Three geometric construction problems from antiquity puzzled mathematicians for centuries: the trisection of an angle (dividing a given angle into three equal angles), squaring the circle (constructing a square with the same area as a given circle), and duplicating the cube (constructing a cube with twice the volume of a given cube). Are these constructions impossible? People tried for centuries to find such constructions. It was not until the development of “Abstract algebra" in the nineteenth century that it was proven these constructions were impossible. Whether these problems are possible or impossible depends on the construction "rules" you follow. In the time of Euclid, the rules for constructing these and other geometric figures allowed the use of only an unmarked straightedge and a collapsible compass. No markings for measuring were permitted on the straightedge (ruler), and the compass could not hold a setting, so it had to be thought of as collapsing when it was not in the process of actually drawing a part of a circle. Following these rules, the first two problems were proved impossible by Wantzel in 1837, although their impossibility was already known to Gauss around 1800. The third problem was proved to be impossible by Lindemann in 1882. The impossibility proofs depend on the fact that the only quantities you can obtain by doing straightedge-and-compass constructions are those you can get from the given quantities by using addition, subtraction, multiplication, division, and by taking square roots. These numbers are called Euclidean numbers, and you can think of them as the numbers that can be obtained by repeatedly solving the quadratic equation. These three problems require either taking a cube root or constructing pi. A cube root is not a Euclidean number, and Lindemann showed that pi is a transcendental number, which means that it is not the root of an algebraic equation with integer coefficients, making it too non-Euclidean.

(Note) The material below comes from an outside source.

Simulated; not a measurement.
{"formula": "CaSc2In9", "space_group": "P4/mmm", "property": "relaxed structure and formation energy", "method": {"name": "r²SCAN", "program": "dft", "known_error": "On alloys and other crystals with few anions or none in our tests, it missed measured formation enthalpies by 0.05 eV per atom and volumes by 1.5% on average. Its competing phases and elements may have used any of our builds. Put on one zero, their energies agreed within 0.13 meV per atom in nine of ten, but about one magnetic run in fifty ended in another state."}, "notes": ["A learned potential took the relaxation's first steps, and DFT finished it. No distortion of lower symmetry was looked for, except any that an order of spins or orbitals brings, so the crystal may be unstable against one.", "The hull is built from a list of measured and predicted phases of these elements, in the same method. Most of those were relaxed by a learned potential and then loosely by DFT, which in a few left the potential's cell as it was.", "In our tests the cohesive energies of 22 transition metals missed by 0.4 eV per atom on average, and a compound carries its elements' errors in proportion.", "The states at the Fermi level are averaged over about 0.1 eV.", "A label such as In1 counts that element's sites, in the structure's order.", "The formation energy is relative to fcc Ca, hcp Sc (ferromagnetic in r²SCAN, unlike the real metal; the moments lower that metal by about 40 meV per Sc atom) and tetragonal In.", "Our list of phases has no other structure of this formula, so none was compared."], "values": {"formation_energy_eV_per_atom": -0.397, "energy_above_hull_meV_per_atom": 19, "cohesive_energy_eV_per_atom": 3.04, "band_gap_eV": 0.0, "states_at_fermi_level_per_eV_per_atom": 0.49, "unenhanced_sommerfeld_coefficient_mJ_per_K2_per_mol_of_atoms": 1.15, "density_g_per_cm3": 6.82, "volume_Å3_per_atom": 23.59, "magnetic_order": "none", "dimensions_of_bonding": 3, "is_polar": false, "nearest_neighbours_Å": {"Sc–In": 3.15, "In–In": 3.17, "Ca–In": 3.22}, "neighbours": {"Ca": "12 In (4 at 3.22 and 8 at 3.30 Å) [cuboctahedron]", "Sc": "12 In (4 at 3.15, 4 at 3.21 and 4 at 3.22 Å) [cuboctahedron]", "In1": "4 Ca at 3.22 Å and 8 In at 3.30 Å [cuboctahedron]", "In2": "4 Sc at 3.15 Å and 8 In (4 at 3.20 and 4 at 3.22 Å) [cuboctahedron]", "In3": "8 In (4 at 3.17 and 4 at 3.20 Å) and 4 Sc at 3.22 Å [cuboctahedron]", "In4": "8 In (2 at 3.17, 4 at 3.22 and 2 at 3.30 Å), 2 Sc at 3.21 Å and 2 Ca at 3.30 Å [cuboctahedron]"}, "lowest_mixture_of_other_formulas": [{"formula": "ScIn4", "space_group": "Im-3m", "share_of_atoms": 0.417, "formation_energy_eV_per_atom": -0.324, "structure_is_from": "our own calculations"}, {"formula": "ScIn3", "space_group": "Pm-3m", "share_of_atoms": 0.333, "formation_energy_eV_per_atom": -0.396, "structure_is_from": "the Materials Project"}, {"formula": "CaIn2", "space_group": "P6_3/mmc", "share_of_atoms": 0.25, "formation_energy_eV_per_atom": -0.594, "structure_is_from": "the Materials Project"}], "energy_above_that_mixture_meV_per_atom": 19}, "structure": {"cell": {"a": 4.548, "c": 13.688}, "sites": [["Ca", "1a", 0, 0, 0], ["Sc", "2g", 0, 0, 0.3406], ["In", "1c", 0.5, 0.5, 0], ["In", "2e", 0, 0.5, 0.5], ["In", "2h", 0.5, 0.5, 0.3359], ["In", "4i", 0, 0.5, 0.1747]], "relaxed_in": "r²SCAN", "before_relaxation": {"source": "a calculated one from the Alexandria database", "space_group": "P4/mmm", "cell": {"a": 4.589, "c": 13.777}, "sites": [["Ca", "1a", 0, 0, 0], ["Sc", "2g", 0, 0, 0.3403], ["In", "1c", 0.5, 0.5, 0], ["In", "2e", 0, 0.5, 0.5], ["In", "2h", 0.5, 0.5, 0.3357], ["In", "4i", 0, 0.5, 0.1744]]}}, "notes_on_the_results": {"notes": ["The relaxed crystal is itself among the listed phases, one from Alexandria.", "No lower state came from starting with parallel or opposed spins."]}, "run_times": {"relaxation_and_ground_state": ["The learned potential PET-MAD, first guess at the structure, which DFT may not use (12 atoms): 14 s on 4 vCPUs (AMD EPYC).", "r²SCAN single point, 6 runs (12 atoms): from 11 s (128 k-points, light settings) to 25 s (128 k-points, spin-polarised, light settings) on 4 vCPUs (AMD EPYC), summing to 1.8 min.", "r²SCAN single point, 4 runs (24 atoms, 64 k-points, spin-polarised, light settings): 9 to 15 s each on 16 vCPUs (AMD EPYC), summing to 48 s.", "r²SCAN relaxation, 2 runs (12 atoms, 4 steps): 9 s (128 k-points) and 14 s (324 k-points) on 16 vCPUs (AMD EPYC).", "r²SCAN single point with band energies (12 atoms, 144 k-points, bands at 102 k-points): 11 s on 16 vCPUs (AMD EPYC).", "Together these used 30 vCPU-minutes."]}}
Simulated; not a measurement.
{"formula": "CdSiAs2", "space_group": "I-42d", "property": "the electronic and static permittivities, Born charges and optical vibrations at Γ", "method": {"name": "the dielectric response, starting from the crystal as relaxed in PBE", "program": "our DFT code", "run_in": "PBE", "as_run": ["Our DFT code calculated the response to a field and the vibrations at Γ by perturbation theory in PBE, for the relaxed crystal. The k-mesh may be coarse for the vibrations. It wasn't refined further, since a small error in their forces would change the static permittivity by under 4%."], "by_quantity": ["birefringence: PBE, of the electrons alone, at long wavelengths; in size", "refractive index: PBE, of the electrons alone, at long wavelengths"], "in_general": "Perturbation theory gives the electronic permittivity and, except in most magnets, the Born charges. Where it can't take the ground state's functional, another stands in. Harmonic vibrations give the ions' part. Against measurements, r²SCAN's electronic permittivity was typically 5% off (HSE06's 2%), at worst 31% high or 66% low, and the top frequency 3%. Across 120 crystals, r²SCAN's static permittivity was typically 4% off below 20, and 21% above. Our DFT code gives the electrons' response and force constants. A repeat uses VASP. Our own scripts take slopes where runs give only forces or Berry phases, impose symmetry and sum rules, find the modes, and apply Gonze and Lee's formulas.", "caveats": ["In our tests r²SCAN's ε∞ was 7% above measurement in GaAs, but 29% in Cu₂O, whose band edge has d states."]}, "notes": ["Our DFT code calculated the response to a field and the vibrations at Γ by perturbation theory in PBE, for the relaxed crystal. The k-mesh may be coarse for the vibrations. It wasn't refined further, since a small error in their forces would change the static permittivity by under 4%."], "caution": "Some of these results are doubtful; see the notes after them.", "values": {"electronic_permittivity": 14.28, "static_permittivity": 17.0, "refractive_index": 3.779, "birefringence": 0.059, "lowest_optical_vibration_at_Γ_in_cm⁻¹": 46, "highest_vibration_at_Γ_without_the_longitudinal_shift_in_cm⁻¹": 367, "highest_vibration_at_Γ_with_the_longitudinal_shift_in_cm⁻¹": 378}, "structure": {"cell": {"a": 5.972, "c": 11.084}, "sites": [["Cd", "4a", 0, 0, 0], ["Si", "4b", 0, 0, 0.5], ["As", "8d", 0.2896, 0.25, 0.125]], "relaxed_in": "PBE", "starting_structure": "a calculated one from the Materials Project"}, "notes_on_the_results": {"notes": ["Electronic permittivity ε∞, with the ions held: 14.13 in the plane of a and b and 14.58 along c, with a mean of 14.28. Well below the gap and above the vibrations, the mean gives a refractive index of 3.779, and the birefringence is 0.059, with the higher index for a field along c. In PBE, whose gaps are usually too narrow, the least direct gap is only 0.40 eV, so the index and the figures that follow from it may be too large. In our tests r²SCAN's ε∞ was 7% above measurement in GaAs, but 29% in Cu₂O, whose band edge has d states.", "Born charges in e, as means over directions: Cd +2.26 (principal values +1.88, +2.45 and +2.45), Si +1.93, As −2.09 (principal values −2.27, −2.17 and −1.84).", "Static permittivity, with the ions free and the cell held: 17.1 in the plane of a and b and 16.9 along c, with a mean of 17.0. Of the 2.75 that the ions add to the mean, 0.55 comes from the vibration at 107 cm⁻¹ (kinetic energy 52% As, 31% Cd and 17% Si), 0.54 from that at 367 cm⁻¹ (81% Si and 19% As) and 0.51 from that at 168 cm⁻¹ (57% As and 34% Cd). The lowest vibration that adds 0.1 or more is at 46 cm⁻¹ (64% Cd and 34% As), and adds 0.14. The polar vibrations' mean frequency, weighted by what each adds and taken over inverse squares, is 121 cm⁻¹.", "Optical vibrations at Γ, without the longitudinal shift, in cm⁻¹: 46* (×2), 72, 76*, 107* (×2), 168* (×2), 174, 184, 184* (×2), 192*, 202, 207, 347* (×2), 348*, 361, 367* (×2). Those marked * are infrared-active. The lowest one's kinetic energy is 64% Cd and 34% As, and the highest one's 81% Si and 19% As. With the field that a long polar wave brings, the highest frequency in any direction is 378 cm⁻¹."], "on_the_method": {"caveats": ["In PBE, whose gaps are usually too narrow, the least direct gap is only 0.40 eV, so the index and the figures that follow from it may be too large."]}}, "run_times": {"this_calculation": ["Our DFT code, PBE DFPT Γ-point phonons, permittivity and Born charges with their ground state (8 atoms, 200 k-points, 6,240-point non-uniform k-mesh for the field's response in a reduced basis): 28 min on 32 vCPUs (Intel Xeon).", "Our DFT code, PBE DFPT permittivity and Born charges with their ground state (8 atoms, 800 k-points, 9,984-point non-uniform k-mesh for the field's response in a reduced basis): 31 min on 32 vCPUs (AMD EPYC).", "Together these used 32 vCPU-hours."]}}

"Impossible" Geometric Constructions Trisection of an angle Given an angle, construct an angle one third as large. The problem must be solved for an arbitrary angle. (Some angles, such as 90 degrees, can be trisected easily.) Angle trisection using straightedge and compass is equivalent to solving a cubic equation. Even when it is restricted to integer coefficients, the construction can only calculate the solution of a limited set of such equations. Since it can be shown that the equation for trisecting a 60-degree angle cannot be solved using only an unmarked ruler and compass, a general method of trisecting an angle is not possible.

Squaring (Quadrature of) the circle Given the radius of a circle, construct the side of a square of the same area. (Or, construct a square equal in area to the area of any given circle.) A circle and square have an equal area only if the ratio between a side of the square and a radius of the circle equals the square root of pi. Lindemann proved that two line segments cannot be constructed to have lengths in this ratio and therefore this method cannot square the circle.

Doubling (or Duplicating) the cube Given the side of a cube, construct the side of a cube that has twice the volume. (Also called the Delian problem.) Doubling a cube whose edge equals 1 yields the equation x3 = 2, whose solution (the length of a side of the larger cube) is the cube root of 2. The problem cannot be solved because the so-called Delian Constant (the cube root of 2) is not a Euclidean number.